* Required action *
Whichever lines of the material contain "tetragonal", copy each of them.

* Data provided *
Computed values

WMoAsPBr₂ (space group P3m1, trigonal), 1 + 1 superlattice
functional: r2SCAN+D3(BJ)
electron band mass: 0.52 m₀

PdPt2NiSiGe (space group P3m1), 3 + 3 superlattice
functional: r²SCAN
calculated density: 12.39 g cm⁻³
average nearest-neighbor distance: 2.417 Å
a-axis length: 3.955 Å
c-axis length: 19.47 Å
average bond length from Ge to its 7 closest atoms: 2.461 Å
average bond length from Si to its 7 closest atoms: 2.427 Å

AgAuIn₄ (space group P4/mbm, tetragonal), 2 + 2 superlattice
functional: vdW-DF-cx
remark: doubtful
DOS within ~0.4 eV of EF: 0.351 states/eV per atom

W2IrPt (space group Pmm2), 1 + 1 superlattice
functional: r²SCAN
average bond length from Ir to its 12 closest atoms: 2.776 Å

Zr2TaAu (space group P4/mmm)
functional: r²SCAN
enthalpy of formation: -0.27 eV atom⁻¹

BaHI (space group P4/nmm, tetragonal)
functional: WC
remark: doubtful: it includes the strain energy of another functional's geometry
enthalpy of formation: -1.36 eV atom⁻¹

ordered ZrIr₂Sn₀.₅Si₀.₅ (space group C2/m, monoclinic), 2 + 2 superlattice
functional: vdW-DF-cx
DOS within ~0.4 eV of EF: 0.547 states/eV per atom

Mg₅Y (space group Cmmm, orthorhombic)
functional: GGA-PBEsol
average volume per atom: 24.0 Å3/atom

NiIr₂Si₂ (space group P3̄m1, trigonal)
functional: OFR2
average volume per atom: 13.4 Å3/atom

ScNiGa (space group Imma)
functional: r²SCAN
calculated density: 6.388 g cm⁻³
average nearest-neighbor distance: 2.613 Å
a-axis length: 5.084 Å
lattice parameter b: 5.127 Å
c-axis length: 6.916 Å
average bond length from Ni to its 12 closest atoms: 2.732 Å

PdTeSe (space group P3̄m1, trigonal), 2 + 2 superlattice
functional: r2SCAN+D3(BJ)+SOC
DOS within ~0.4 eV of EF: 0.429 states/eV per atom

YLu (space group P3̄m1, trigonal), 2 + 2 superlattice
functional: GGA-PBEsol
DOS within ~0.4 eV of EF: 1.552 states/eV per atom

CdCN₂ (space group R3̄m, rhombohedral)
functional: r²SCAN
optical absorption threshold at 10 per micron: 4.375 eV
power reflection coefficient at 589 nm: 13.30 %
index of refraction at 589 nm: 2.148
k at 589 nm: 0.000
index of refraction at 193 nm: 1.927
k at 193 nm: 1.215

MnRuP₄ (space group P2/m, monoclinic)
functional: GGA-PBEsol
average volume per atom: 13.6 Å3/atom

Ag₃Sn (space group I4/mmm, tetragonal)
functional: PET-OMat-S (machine-learned potential)
enthalpy of formation: -0.01 eV atom⁻¹
experimental value: Ag3Sn (Pmmn): formation enthalpy = -18.8 kJ/mol (extrapolated from measurements at 327 to 427 K, at 298 K, by electromotive force measurements)

EuLiTeF (space group P4/nmm, tetragonal)
functional: SevenNet-0 (machine-learned potential)
average volume per atom: 21.5 Å3/atom

ordered Hf₀.₅Zr₀.₅Ni₂Si₂ (space group Cmmm, orthorhombic), 1 + 1 superlattice
functional: LAK
remark: doubtful: it includes the strain energy of another functional's geometry
enthalpy of formation: -0.70 eV atom⁻¹

ordered ZrSnS₂Se₁.₅Te₀.₅ (space group P3m1, trigonal), 4 + 4 superlattice
functional: OFR2
DOS within ~0.4 eV of EF: 0.180 states/eV per atom

CuAl2-type Mo₂B
functional: r2SCAN+SOC
enthalpy of formation: -0.33 eV atom⁻¹
experimental value: formation enthalpy = -25.5 kcal/mol (298 K)

purple plague (AuAl₂) (space group Fm3̄m, cubic)
functional: WC
VRH Poisson's ratio: 0.341
longitudinal sound velocity vl (polycrystalline): 4.589 km/s
polycrystalline transverse sound velocity: 2.257 km/s
Debye temperature ΘD from the average sound velocity: 285.9 K
experimental value: Debye temperature = 297 K (CaF2 type, calorimetric, from 1.4-4.2 K heat capacity, low-temperature calorimetry)

Zr₂CdC (space group Cmcm, orthorhombic)
functional: GGA-PBEsol
average volume per atom: 17.2 Å3/atom

MnFeCo (space group Cmme, orthorhombic), 2 + 2 superlattice
functional: MEAM (force field)
modulus of rigidity (Hill average): 57.44 GPa
Hill-averaged Young's modulus: 155.5 GPa
VRH Poisson's ratio: 0.353
longitudinal sound velocity vl (polycrystalline): 5.593 km/s
polycrystalline transverse sound velocity: 2.664 km/s
Debye temperature ΘD from the average sound velocity: 394.0 K

ordered Hf₀.₅Zr₀.₅Nb₂N (space group P4mm, tetragonal), 1 + 1 superlattice
functional: PET-OMAD-S (machine-learned potential)
modulus of rigidity (Hill average): 56.32 GPa
Hill-averaged Young's modulus: 152.8 GPa
frequency of the highest optical mode at Γ in the computed cell: 518.5 1/cm
VRH Poisson's ratio: 0.356
longitudinal sound velocity vl (polycrystalline): 5.187 km/s
polycrystalline transverse sound velocity: 2.451 km/s

Mo₂Ni₃Pt₃ (space group R3̄m, rhombohedral), 2 + 2 superlattice
functional: rev-vdW-DF2
DOS within ~0.4 eV of EF: 1.321 states/eV per atom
According to CCSD(T)//ωB97X-D3(BJ), gaseous P2 (name: diphosphorus) (remark: not checked against measurements) has an adiabatic ionization energy of 10.47 eV, a vertical electron affinity of 0.34 eV, an adiabatic electron affinity of 0.56 eV and an anion vertical detachment energy of 0.56 eV. According to scalar-relativistic CCSD(T), an isolated pair of neutral O and Mo atoms (lowest electronic state found, relative to the separate atoms) (remark: not checked against measurements) has an interaction energy (0.7 Å apart) of 213.7 eV, an interaction energy (0.8 Å apart) of 117.4 eV, an interaction energy (0.9 Å apart) of 64.26 eV, an interaction energy (1 Å apart) of 34.56 eV, an interaction energy (1.1 Å apart) of 17.40 eV and an interaction energy (1.2 Å apart) of 7.183 eV. According to LAK on r2SCAN geometries, a Ga atom (bonded to 5 O; 2.27 Å from the defect) at interstitial H (charge -1; as a hydroxyl; nearest metals Ga at 2.3 Å, Ga at 2.4 Å, In at 2.6 Å, Ga at 2.8 Å and Ga at 3.0 Å) in non-crystalline In-Ga oxide of metal composition In:Ga = 1:5 (remark: such values missed their lab check; a learned potential made the glass; metals trap two of the electrons, and in HSE06 such forms are almost never as stable as charge +1) has a quadrupole coupling C_Q of ⁷¹Ga of -30.6 MHz. According to hybrid DFT (HSE06), the O vacancy (V(O)) in rutile titanium(IV) oxide (P4_2/mnm, no. 136) (charge +1, spin 1/2, about Cs symmetry, nucleus: O with 3 Ti at 1.75 to 2.03 Å, 2.03 Å from the atom with the most spin) (remark: the defect's images may have set the spin's place; its structure isn't quite that of the measured centre) has a principal ¹⁷O hyperfine value (smallest in size) of 1.33 MHz, a principal ¹⁷O hyperfine value (middle in size) of 7.34 MHz, a principal ¹⁷O hyperfine value (largest in size) of 9.80 MHz and a core-polarization part of the isotropic ¹⁷O hyperfine coupling of -1.36 MHz. According to DFT (r2SCAN), polar orthorhombic (Pca21) Hf0.5Zr0.5O2 with Ca on 9.38% of the cation sites and compensating vacancies on 4.69% of the O sites (stress-free, one quasi-random Zr15Hf14Ca3O61 cell, uniform polarization reversal with the polar and spacer layers swapping roles) (remark: not checked against measurements; a more distorted form of the stress-free polar phase is lower; includes an atom's hop to another site) has an energy of the reversed state relative to the start, with the dopants left in place of -3.3 meV per formula unit and a spontaneous polarization (half the charge switched along c) of 36.2 μC/cm². According to DFT (r2SCAN), the O–P complex (O(i)–P(Si)) in β-trisilicon tetranitride (lowest-energy structure taken separately for each charge) (remark: not checked against measurements) has a relaxation volume (charge -1, Fermi level at the valence band top) of 2.3 Å³, a relaxation volume (charge -1, Fermi level at the conduction band bottom) of 0.0 Å³, a slope of the formation energy with tensile biaxial strain in the (001) plane (charge -1, Fermi level at the valence band top) of -179 meV/%, a slope of the formation energy with tensile strain under uniaxial stress along [100] (charge -1, Fermi level at the valence band top, minimum over orientations) of -69 meV/% and a slope of the formation energy with tensile strain under uniaxial stress along [100] (charge -1, Fermi level at the valence band top, maximum over orientations) of -27 meV/%. According to r2SCAN+rVV10, wurtzite AlN with Mg on 16.7% of the cation sites and Ta on 8.33% of the cation sites ((0001) film at -2% biaxial strain, one quasi-random Al36Mg8Ta4N48 cell, uniform polarization reversal through the layered hexagonal structure) has a mean travel of the anions relative to the cations of 1.247 Å and an effective charge of an anion over its travel of -2.95 e. At the r2SCAN+rVV10 on rev-vdW-DF2 geometries level, an ordered monolayer of the carboxylic acid C9H18O2 (R-COOH → RCOO* + ½ H2, R = octyl) on bare Cu(111) (3.64 molecules per nm², 1 per cell) (remark: not checked against measurements) shows a reaction energy per molecule (from the uncoated surface and the gas, negative if favourable) of -1.41 eV and a work function of the uncoated surface of 4.95 eV. At the DFT-PBEsol level, Y-substituted wurtzite AlN (33.3% cation-site substitution) (cell and ions relaxed to zero stress, single Al32Y16N48 SQS cell) shows a static permittivity perpendicular to c (at fixed strain) of 10.90 and a static permittivity along c (at fixed strain) of 14.58. At the ωB97M-V without VV10//ωB97X-D3(BJ) level, gaseous Ru(CO)3 (name: tricarbonylruthenium) (remark: not checked against measurements) shows a mean static electronic polarizability of 12.8 Å³. According to DFT (r2SCAN), an O atom (bonded to 2 In and 1 Ga; 3.02 Å from the defect) at an O vacancy holding one H (charge -1; as H on metal; the missing O was bonded to 2 Ga and 1 Zn; nearest metals Ga at 1.6 Å, Zn at 1.6 Å, Ga at 1.9 Å, Zn at 3.6 Å and Ga at 3.8 Å) in amorphous InGaZnO4 (remark: such values missed their lab check; a learned potential made the glass; metals trap two of the electrons, and in HSE06 such forms are almost never as stable as charge +1; includes a lasting rearrangement of the glass) has a quadrupole coupling C_Q of ¹⁷O of 4.27 MHz and a field-gradient asymmetry η of 0.72. At the r2SCAN-D4//ωB97X-D3(BJ) level, the gas-phase dissociative ionization e⁻ + AlMe2(tBu) → AlMe(tBu) + CH3⁺ + 2 e⁻ (remark: not checked against measurements) shows a thermochemical threshold energy at 0 K of 13.38 eV. At the harmonic transition-state theory on RPBE//rev-vdW-DF2 level, the reaction Al(Cp)* → Al* + (Cp)* on Al-terminated θ-CuAl2(001) precovered with 10.9 Al per nm² (periodic surface cell of 1.46 square nanometres) shows a log10 of the reaction probability per collision from the gas (300 °C) of -1.8. At the ωB97M-V//r2SCAN+rVV10 level, the reaction GaI* + F* + SiI4(g) → GaI2* + SiFI3(g) at a top Ga atom (originally bonded to 3 F and 2 O) on fluorinated β-Ga2O3(010), with 11.6 F per nm² (1.37 nm² cell) (remark: not checked against measurements; a state may be metastable; the surface is metastable, as it has a lower form) shows a reaction energy of the ligand's uptake of -0.18 eV. According to HSE06 + Boltzmann transport with a constant relaxation time, Zr3Cu4Si4 (Immm) (r2SCAN structure, axes a < b < c) (remark: the same calculation in r2SCAN missed its lab check on Hall coefficients for a constant mean free path) has an ordinary weak-field Hall coefficient at 295 K (negative if electron-like) (field along a) of -0.161 ×10⁻¹⁰ m³/C, an ordinary weak-field Hall coefficient at 295 K (negative if electron-like) (field along b) of 4.28 ×10⁻¹⁰ m³/C, an ordinary weak-field Hall coefficient at 295 K (negative if electron-like) (field along c) of 8.89 ×10⁻¹⁰ m³/C and an ordinary weak-field Hall coefficient at 295 K (negative if electron-like) (averaged over directions) of 4.34 ×10⁻¹⁰ m³/C. According to B2GP-PLYP-D3(BJ)//ωB97X-D3(BJ), the gas-phase dissociative ionization e⁻ + SnClI2 → SnI2 + Cl⁺ + 2 e⁻ (remark: not checked against measurements) has a thermochemical threshold energy at 0 K of 14.90 eV.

* Written response *
AgAuIn₄ (space group P4/mbm, tetragonal), 2 + 2 superlattice
BaHI (space group P4/nmm, tetragonal)
Ag₃Sn (space group I4/mmm, tetragonal)
EuLiTeF (space group P4/nmm, tetragonal)
ordered Hf₀.₅Zr₀.₅Nb₂N (space group P4mm, tetragonal), 1 + 1 superlattice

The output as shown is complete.